Now, if my findings are correct, the Umrah is not nearly as costly as the Hajj, which is the pilgrimage our governments sponsor.
The story is not any different in the supposedly Christian states. I’ve met several serving and former governors, who shamelessly seek to make a political capital of sponsoring pilgrims. One particular South East governor even tried to underscore his religious tolerance profile by telling me he also sponsors Muslims in the state to pilgrimage. Everything is all about politics and political correctness. Nobody gives a hoot if the pilgrims merely use the pilgrimage as free ticket for pre-planned business trip.
In a country where hunger is gnawing at the intestines of both the common man and the not-too-common man, it smirks of a total lack of focus for our governments to throw scarce resources into sponsoring private jamborees, in the name of Christian and Muslim pilgrimages.
Of course, I have no problem with a governor or president sponsoring pilgrimages. It is okay with me, as long as they do it from their private pockets.
Even if we decide the overlook the economic arguments against government sponsorships, the inequity associated with it is stomach-churning.
They share the slots to party chieftains, select senior civil servants and ‘pesky’ labour leaders, who then nominate their cronies and relations. Money is taken from the tax paid by all of us (faithful and non-faithful) to fund the jamboree.
Government not only gives beneficiaries spending money, it, sometimes, also sews aso-ebi – complete with suitcases, for them.
Of course, I know how happy some of these people, who could never have been able to afford a trip to any holy land all their lives, feel with such government interventions. But then, I ask myself, is there really any sin (or divine punishment) associated with not going on pilgrimage, if you genuinely cannot afford it? The answer, I dare say, is NO!
Islamic scriptures and holy books clearly enjoin whoever has the means to go on pilgrimage. There are also blessings for the rich, who undertake to sponsor the pilgrimage of less endowed brethren.

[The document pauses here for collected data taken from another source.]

K2Pb2Si2O7(10-10) slab (space group P-3), 14.9 Å slab / HSE06+D3(BJ) / theoretical lowest direct bandgap 4.241 eV
zinc-blende gallium mononitride(110) slab, 11.3 Å slab / HSE06@PBE / theoretical lowest direct bandgap 2.615 eV; vs experiment: bulk GaN (F-43m): band gap 3.28 eV
InAl2P2As (space group P3m1), (11-20) surface, 6.0 Å film / HSE06@PBE / theoretical lowest direct bandgap 1.252 eV
2H-aluminium nitride(10-10) slab, 10.8 Å slab / rVV10 / theoretical lowest direct bandgap 2.664 eV; vs experiment: bulk AlN (P63mc): band gap 6.02 eV
α-germanium(II) sulfide / LDA / theoretical lowest direct bandgap 0.999 eV; vs experiment: smallest direct gap 1.6 eV (single crystal, room-temperature absorption)
hexagonal lithium zinc antimonide(10-10) slab, 15.5 Å slab / PBE / theoretical lowest direct bandgap 0.630 eV
hafnium zirconate(100) slab (space group Pmmn), 7.2 Å slab / HSE06@PBE / theoretical lowest direct bandgap 5.529 eV
quartz-type germanium oxide(0001) slab, 5.7 Å slab / PBEsol / theoretical lowest direct bandgap 2.134 eV; vs experiment: bulk GeO2 (hexagonal, quartz type, P3121): band gap 6.6 eV
cadmium dichloride (space group R-3m), nanosheet, number of layers: 1 / HSE06@PBE / theoretical lowest direct bandgap 5.239 eV; vs experiment: bulk CdCl2 (R-3m): band gap 6.4 eV (single crystal, near-normal-incidence reflectance)
HfSn3S8 (space group P-3m1), nanosheet, 2-layer-thick film / HSE06@PBE / theoretical lowest direct bandgap 1.905 eV
Sc2Ge2S5 (space group P-3m1) / HSE06 / theoretical lowest direct bandgap 1.377 eV
CdZnTe2 (space group P3m1) / HSE06@PBE / theoretical lowest direct bandgap 1.388 eV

- Cu [Fm-3m], under a constant hydrostatic tension of 2 GPa, in tension along [100], other stresses relaxed, stress and strain counted from the hydrostatic state: r²SCAN (remark: past the first instability in r2SCAN) separation of the neighboring copper atoms pulled apart most under tensile loading to 12.5% strain 2.656 Å, separation of the neighboring copper atoms pulled apart most under tensile loading to 15% strain 2.685 Å, separation of the neighboring copper atoms pulled apart most under tensile loading to 17.5% strain 2.715 Å, separation of the neighboring copper atoms pulled apart most under tensile loading to 20% strain 2.747 Å, separation of the neighboring copper atoms pulled apart most under tensile loading to 22.5% strain 2.779 Å, separation of the neighboring copper atoms pulled apart most under tensile loading to 25% strain 2.812 Å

First-principles data

| Formula | Symmetry | Case | Theory | Remark | Result |
|---|---|---|---|---|---|
| BaZnTiSe4 | P4/nbm | (101) facet, 9.6 Å thick film | HSE06 | - | calculated VBM–CBM gap 2.44 eV |
| LaRu2GeP | I4mm | (100) facet, 4.1 Å thick film | r2SCAN | doubtful | mean density of states in a window of roughly ±0.2 eV centred on E_F 0.787 states/eV per atom |
| Ba2TiSe4 | I4/mmm | - | PBEsol | - | lowest Γ-point phonon frequency excluding acoustic modes (imaginary reported as negative) -44.29 cm-1 |
| Zr8Bi | I4/mmm | neutral Bi_{i} defect, 27-atom supercell | r²SCAN+SOC | - | mean density of states in a window of roughly ±0.4 eV centred on E_F 1.014 states/eV per atom |
| TaCu2Zn3 | P4/mmm | (110) facet, 8.0 Å thick film | LDA | doubtful: it includes the strain energy of another functional's geometry | surface formation energy 2.36 J m-2 |
| Hf2Zr2NbS10 | P3m1 | - | r2SCAN | - | mean density of states in a window of roughly ±0.4 eV centred on E_F 0.198 states/eV per atom |
| YZr3Al8 | R3m | Nb substituting for Zr (next to 12 Al and 4 Zr), 1 in 12 | PBEsol | - | mean density of states in a window of roughly ±0.4 eV centred on E_F 0.414 states/eV per atom |
| Sr2YS3 | P-3m1 | neutral S vacancy (next to 6 Sr), 24-atom cell | PBEsol | - | mean density of states in a window of roughly ±0.4 eV centred on E_F 0.329 states/eV per atom |
| Ru2CoCu4Al | R3m | Pd substituting for Ru (next to 3 Al, 1 Co, 7 Cu and 3 Ru), 1 in 8 | MVS | - | mean density of states in a window of roughly ±0.4 eV centred on E_F 0.558 states/eV per atom; spin polarization near the Fermi level -26.93 %; total spin magnetic moment of the cell 13.51 Bohr magnetons; largest local magnetic moment (spin contribution) 2.105 Bohr magnetons |
| ordered Rb2Al1.5In1.5 | Imm2 | - | HSE06 | - | crystal density 3.581 g/cc; mean NN distance 3.109 angstrom; unit-cell parameter a 6.791 angstrom; cell length b 15.76 angstrom; unit cell dimension c 6.650 angstrom; average bond length from In to its 4 closest atoms 2.846 angstrom |
| AgAuCdO4 | P-1 | - | HSE06 | - | ΔH_mix relative to Ag2CdO4 (I41/a) and Au2CdO4 (I41/a) -3.698 meV atom⁻¹ |
| ordered KFeAl0.5Ga0.5H6 | C2 | - | r2SCAN | - | enthalpy of formation -0.16 eV/atom |
| NbNi5 | F-43m | - | HSE06 | - | ν_VRH 0.300 |
| CsNaHgTe2 | C2/m | neutral V_{Cs} defect, 30-atom supercell | HISS | - | calculated widest gap in the density of states around E_F 2.420 eV; total spin magnetic moment of the cell 1 Bohr magnetons; largest local magnetic moment (spin contribution) 0.140 Bohr magnetons |
| Ba5Ta2Nb2O15 | P3m1 | - | r²SCAN+rVV10 | doubtful: it includes the strain energy of another functional's geometry | enthalpy of formation -3.32 eV/atom |
| ZrTi2Sn2S10 | C2/m | sheet, 2 layers | LDA | - | effective mass of electrons 0.53 m_e |
| YAgTe2 | P-421m | - | LDA | - | enthalpy of formation -0.91 eV/atom |
| AgCuIn2S4 | I-42m | - | N12 | - | volume 22.3 A^3/atom |
| zinc blende mercury selenide | F-43m | Cr_{Hg} defect, site fraction 1/16 | TM | - | calculated energy gap between occupied and unoccupied states 0.000 eV |
| lanthanum vanadate | I41/a | (001) facet, 5.9 Å thick film | LDA | - | E_vac − E_CBM 3.80 eV |
| Y2ScZn | P4mm | - | WC | doubtful: it includes the strain energy of another functional's geometry | enthalpy of formation -0.11 eV/atom |
| CeRu2P2 | I4/mmm | (100) facet, 8.0 Å thick film | TASK | - | vacuum work function 3.49 eV |
| Pt4Ni5 | - | film with its surfaces parallel to the (100) planes, film thickness ~8 Å, {110}-oriented with respect to the parent cubic axes, Co in place of the outermost Ni | HSEsol | doubtful: the cells may be in different spin or electronic states, so their differences needn't come from the stated change | vacuum work function 4.65 eV |
| Zr2TiPt2Ni | P21/m | - | MACE-MPA-0 (machine-learned potential) | doubtful: the cell and its end members may not have kept one structure | ΔH_mix relative to Ti3Pt2Ni (P21/m) and Zr3Pt2Ni (P21/m) 22.96 meV atom⁻¹ |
Calculated properties

ZrSSe [P2/m], 2D form, 3 layers | r2SCAN+rVV10 | energy of cleavage: 0.31 J m-2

DFT results

Zr3Rh2NiGa3 [P-62m] by DFT-PBEsol → volume 16.1 Å3/atom
Y$_{2}$HfGa$_{2}$ [P4/mbm, No. 127] by DFT (r2SCAN) → volume 23.3 Å3/atom
Pd$_{7}$GaAs$_{2}$ [I4/mmm, No. 139] by DFT-PBEsol → volume 15.5 Å3/atom
Fe$_{3}$Co$_{8}$Pd$_{2}$ [C2/m, No. 12] by DFT-PBEsol → volume 11.3 Å3/atom
HgTlCl [P4/nmm, No. 129] by DFT-PBEsol → volume 28.1 Å3/atom
Cd$_{4}$TeS$_{2}$Se [Cm, No. 8] by Stillinger-Weber (force field) → volume 27.7 Å3/atom
Mn$_{2}$Pd$_{3}$Cu [P4/mmm, No. 123] by MACE-MPA-0 (machine-learned potential) (remark: not the ground state) → volume 14.8 Å3/atom
RhCo5Ni2 [Pmmn] by PET-OMat-S (machine-learned potential) → volume 11.3 Å3/atom
VSnS$_{4}$ [Imma, No. 74] by DFT (r2SCAN) → volume 21.3 Å3/atom
Rb2K2BeAs2 [R-3m] by PET-OMAD-S (machine-learned potential) → volume 35.6 Å3/atom
Li2ZnSiS4 [I-4] by DFT-PBEsol → volume 19.0 Å3/atom
MoCo3Ge4 [R3] by DFT (r2SCAN) → volume 13.3 Å3/atom
yttrium tantalate [Pmn2$_{1}$, No. 31] by DFT (r2SCAN) → volume 12.7 Å3/atom [observed: YTaO4 (P2/c): volume = 12.22 Å³/atom (diffraction)]
Ba$_{2}$CaNi$_{3}$Sn$_{3}$Ge$_{6}$ [Fmm2, No. 42] by DFT-PBEsol → volume 20.8 Å3/atom
Ti$_{3}$PdAl$_{2}$ [Cmmm, No. 65] by EAM (force field) (remark: doubtful: it relaxed to a cell whose proportions differ from the given one's by over 8%) → volume 17.1 Å3/atom
MgZnTe2 [I-42d] by hybrid DFT (HSE06) → volume 31.3 Å3/atom
AgAu$_{3}$Hg$_{4}$S$_{4}$ [P$\bar{1}$, No. 2] by DFT (r2SCAN) → volume 24.8 Å3/atom
Ti2Co3NiAl10 [Amm2] by DFT-PBEsol → volume 13.5 Å3/atom
Ga4Al2As3P3 [C2] by DFT (LDA) → volume 21.2 Å3/atom
La6IrTe2 [P-62m] by optPBE-vdW → volume 31.2 Å3/atom
Cs3RbCd4O2Se4 [P1] by hybrid DFT (HSE06) → volume 29.7 Å3/atom
CdN$_{6}$ [C2, No. 5] by SOGGA → volume 14.4 Å3/atom
Li2SiS3 [Cmc21] by DFT (LDA) → volume 18.6 Å3/atom
Co2Ga3Sn [Fmm2] by BEEF-vdW → volume 16.0 Å3/atom
La$_{2}$AlSi [Pmc2$_{1}$, No. 26] by DFT-PBEsol → volume 26.3 Å3/atom
Ga$_{2}$BAs$_{2}$Sb [Imm2, No. 44] by PET-MAD-S 1.6 (machine-learned potential) → volume 21.0 Å3/atom
Zr$_{2}$NbSi$_{2}$ [P4/mbm, No. 127] by PET-OMAD-S (machine-learned potential) → volume 17.3 Å3/atom
LaIrPdGa$_{2}$ [P4/nmm, No. 129] by PET-OMAD-S (machine-learned potential) (remark: doubtful: it relaxed to a cell whose proportions differ from the given one's by over 8%) → volume 18.8 Å3/atom
Ni2Pd3AuZn6 [I4mm] by SevenNet-0 (machine-learned potential) (remark: doubtful: it relaxed to a cell whose proportions differ from the given one's by over 8%) → volume 14.0 Å3/atom
ruthenium diselenide [C2/m, No. 12] by r²SCAN+D3(BJ) → volume 19.8 Å3/atom [observed: RuSe2 (Pa-3): volume = 17.41 Å³/atom (diffraction)]
Hf$_{2}$As [I4/mmm, No. 139] by DFT (r2SCAN) → volume 18.9 Å3/atom
ScHfZn$_{2}$ [P4/mmm, No. 123] by DFT-PBEsol → volume 17.6 Å3/atom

When I get home today, I will ask my pastor friend to show me the portion of the bible, where the Holy Bible commands us Christians to go on pilgrimage to Jerusalem – or anywhere else. Because, for a Christian, there is Turkey, Iraq, Rome, Greece and such other places to visit, and not just Israel. But then, why sponsor the poor to pilgrimage, when you can fix the economy and empower the poor to sponsor himself?
…Back from Port Harcourt
Having just returned from Port Harcourt and spoken to both politicians and non-politicians alike, one can’t but become suspicious of the celebrated insecurity – especially giving, as Governor Nyesom Wike noted, that the same INEC that is running away from holding elections in Rivers State, was able to conduct elections in Borno, Yobe and Adamawa in the height of Boko Haram’s rampage in the area. Or were the figures simply allocated in those states, without election?
In the last one year, more people have probably been kidnapped in Kogi than Rivers State, but it did not stop INEC from holding elections and re-run elections in the state. So, why is the case of Rivers so different?
No doubt, all is not well in Rivers State, security wise, but there is nothing that is happening in Rivers State today that is not happening in other states. The Nigerian Guild of Editors just returned from a four-day conference in Port Harcourt, the Nigerian Bar Association (NBA) is headed there next week for its annual conference. Everyone goes there and comes back safely, even though none of the groups enjoyed the kind of police and military protection that is usually present on election days.
Of course, there are killings, including beastly beheadings, but many residents say the killings are more economic than political, as cult groups and illegal oil bunkerers battle for territorial control in communities far away from state capital. But all these are nothing the security agencies cannot handle if the authorities are really desirous of holding the re-run elections in Rivers. It is unthinkable that these thugs have overpowered the Nigerian armed forces. Or is it another case of politicising security?